Sinn Fein, the SDLP, Alliance Party and Green Party NI have voiced concern at the prospect of the UK government introducing domestic legislation to supersede parts of the deal’s Northern Ireland protocol governing state aid and customs arrangements.
In response to a Financial Times report outlining Boris Johnson’s apparent intention, the parties have written a joint letter to the Government and the EU demanding that the terms of the treaty are honoured.
Under the protocol negotiated in the withdrawal deal, Northern Ireland will continue to follow single market rules for goods and administer the EU’s customs code at its ports.
It was designed to avoid a hard border on the island of Ireland, but unionists have been vehemently opposed to it, insisting it instead creates an economic border between Northern Ireland and the rest of the UK.
Joint letter from remain political leaders in the North to the British Government & EU Chief Negotiator @MichelBarnier on EU Exit Negotiations.
We must avoid any hardening of border on the island of Ireland & protect the peace process, Good Friday Agreement & all-Ireland economy pic.twitter.com/DqTf65XCDsAdvertisement— Michelle O’Neill (@moneillsf) September 7, 2020
The letter was signed by Sinn Fein vice president Michelle O’Neill, SDLP leader Colum Eastwood, Alliance leader Naomi Long and Green Party NI leader Clare Bailey.
“It is entirely unacceptable to the Northern Ireland parties that the UK Government would seek to abandon these safeguards and mitigations, which we believe would amount to a serious betrayal of an existing International Treaty,” they wrote.
“The economic and political impact on the island of Ireland, on the United Kingdom and above all on the people whom we represent would be devastating, long-lasting.
“It would represent a shocking act of bad faith that would critically undermine the Good Friday Agreement political framework and peace process and the UK’s ability to secure other crucial deals to protect the Northern Ireland economy.
“We therefore call upon the UK Government to honour its commitments, and to now ensure the rigorous implementation of the Protocol, prioritise peace and stability in Northern Ireland, and work to secure a future economic partnership with their EU colleagues now and in the weeks ahead.”
The letter was sent as MLAs clashed at Stormont over the prospect of the protocol being overridden.
The issue was the first item of business in Parliament Buildings in Belfast as the Assembly returned from summer recess.
The protocol will require extra regulatory checks on some goods entering Northern Ireland from the rest of the UK, with the expansion of infrastructure to screen animals and food products.
The Government has insisted there will be no new physical customs infrastructure in Northern Ireland, but additional administrative processes on good crossing the Irish Sea are set to be required.
The issue was raised in the Assembly as a matter of the day by the SDLP.
The party’s South Belfast MLA Matthew O’Toole was highly critical of the Government.
“That the UK government would seek to use what looks like legislation in the House of Commons to undermine core tenets of the protocol is deeply worrying and disappointing, but perhaps not surprising,” he said.
“Its attitude to Northern Ireland and our institutions throughout this process has been little better I am afraid than contemptuous, certainly since Boris Johnson became prime minister.
“The protocol is no one’s ideal situation for Northern Ireland, the protocol is not something any of us five years ago, before the Brexit process, would have asked for.
“However, it is now lodged in the United Nations in international law.
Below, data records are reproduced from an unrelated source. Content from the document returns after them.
* SnSe<sub>2</sub> (space group I4/mcm): r²SCAN+rVV10 formation energy -0.23 eV/atom; vs measured: SnSe2 (P-3m1): formation enthalpy = -121.34 kJ/mol, or -0.41919 eV/atom
* Ga<sub>4</sub>AlBP<sub>6</sub> (space group P3m1): MGGAC CBM effective mass 0.24 mₑ
* Nb<sub>4</sub>MoGa (space group P4/mcc): r2SCAN density 8.370 g/cm3, average distance from each atom to its closest neighbor 2.680 Å, lattice parameter a 6.415 Å, c 5.181 Å, mean bond length between the Nb site and its 15 nearest neighbours 3.122 Å
* Ti3MoRu2 (space group P-3m1): PBEsol volume per atom 14.5 Å3/atom
* MgCdY<sub>6</sub>In<sub>4</sub> (space group P4/mmm): MACE-MPA-0 (machine-learned potential) (remark: without LO-TO splitting) highest-frequency Γ mode without LO–TO splitting 215 cm⁻¹
* Co<sub>2</sub>IrNi<sub>3</sub>Ga<sub>2</sub> (space group P-4m2), +0.75% biaxial strain in the (001) plane: r2SCAN magnetic moment per atom 0.59 Bohr magnetons per atom
* HfFeBC (space group P4/nmm): MS2 (remark: not the ground state) DOS near E<sub>F</sub> (about ±0.2 eV) 0.273 states/eV per atom, spin polarisation near the Fermi level -29.71 %, highest spin moment of any atom 1.495 μB
* Pd2CoNi4 (space group Imm2): PBEsol DOS near E<sub>F</sub> (about ±0.2 eV) 1.347 states/eV per atom, spin polarisation near the Fermi level -77.15 %, highest spin moment of any atom 1.892 μB
* IF5 (space group Cmc21), at 4 GPa: HSE06+D3 calculated direct gap E<sub>g</sub>,dir 6.125 eV
* MgAl<sub>2</sub>P<sub>2</sub> (space group P6<sub>3</sub>/mmc): PET-OMAD-S (machine-learned potential) G<sub>Hill</sub> 38.80 GPa, isotropic Young's modulus in the Voigt–Reuss–Hill (VRH) scheme 98.45 GPa, C<sub>11</sub> 136.4 GPa, C<sub>12</sub> 39.66 GPa, C<sub>13</sub> 38.29 GPa, C<sub>33</sub> 133.5 GPa
* Sr2PbB3P3O15 (space group C2), +3% uniaxial strain along [100]: HSE06 calculated direct gap E<sub>g</sub>,dir 6.806 eV
* K<sub>4</sub>Cd<sub>4</sub>As<sub>2</sub>BiSb (space group I4mm), -2.4% biaxial strain in the (110) plane: r2SCAN E<sub>strain</sub> 6.934 meV/atom, mean in-plane stress σ<sub>∥</sub> (positive = tensile) -1.612 GPa
* Rb<sub>2</sub>Ag<sub>2</sub>HfS<sub>4</sub> (space group C222): HSE06 CBM effective mass 0.37 mₑ
* TaV<sub>3</sub>Co<sub>4</sub>Ge<sub>4</sub> (space group Cm): r2SCAN formation energy -0.27 eV/atom
* FeCo<sub>2</sub>Si (space group P4/mmm): PBEsol lowest optical phonon frequency at Γ (imaginary shown as negative) 154.7 cm⁻¹
* CuAg<sub>3</sub>Cd<sub>2</sub>Ge<sub>2</sub>S<sub>2</sub>Te<sub>6</sub> (space group P1): PET-MAD-S 1.6 (machine-learned potential) volume per atom 28.7 Å3/atom
* Hf3PtS6Se2 (space group C2/m): r²SCAN+rVV10 hole effective mass (harmonic mean over directions) 0.318 mₑ
* CoNiCl<sub>6</sub> (space group R-3m): r²SCAN+rVV10 (remark: doubtful: it includes the strain energy of another functional's geometry) energy relative to the ordered P-31m structure -0.394 meV/atom
* Ni<sub>3</sub>Ag<sub>6</sub>In<sub>2</sub> (space group C2/m): r2SCAN Debye temperature from elastic wave velocities 231.7 K
* BaCr2O5 (space group Pmmn): PBEsol lowest optical phonon frequency at Γ (imaginary shown as negative) 51.41 cm⁻¹
* Mg<sub>3</sub>BN<sub>3</sub> (space group P4/mmm), -2% biaxial strain in the (001) plane: PBEsol threshold energy for strong absorption (10 per micrometer) 3.323 eV, reflectivity at 589 nm 15.84 %, refractive index n (λ = 589 nm) 2.316, extinction coefficient at 589 nm 0.107, refractive index n (λ = 193 nm) 2.609, extinction coefficient at 193 nm 0.925
* B19 TiPd (space group Pmma), +1% uniaxial strain along [001]: HSE06 volume per atom 15.4 Å3/atom; vs measured: unstrained TiPd (Pm-3m): volume = 16.08 Å³/atom (diffraction)
* Ti<sub>2</sub>PtSiGe (space group I4/m): r2SCAN DOS near E<sub>F</sub> (about ±0.4 eV) 0.607 states/eV per atom, energy relative to the ordered Pmc21 structure 9.506 meV/atom
* Ni<sub>2</sub>AuZn (space group P4/mmm): LDA volume per atom 12.2 Å3/atom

It is there to protect our society and our island from a hardening of the border on this island.
“It’s necessary, it’s essential, it becomes all the more essential when the UK government signals that it wants to strike the hardest possible Brexit”
The DUP’s Christopher Stalford struck a very different note.
He said he hoped the speculation proved correct and the protocol was overridden.
“We will be doing all we can to act in the interests of Northern Ireland within the United Kingdom and it’s precisely because we are acting in the interests of Northern Ireland that we, as a party, are opposed to this protocol,” he said.
“It will damage our economy, because it hives us off from our largest market, the GB market.
“As a sovereign and now thankfully independent country, the United Kingdom has the right to legislate upon the regulation of its own internal market.
“It is to be hoped that this is what is about to be undertaken this week by the Government.”
The South Belfast member added: “For the sake of our country, our small businesses and our economy as a whole, I hope that the speculation is correct.”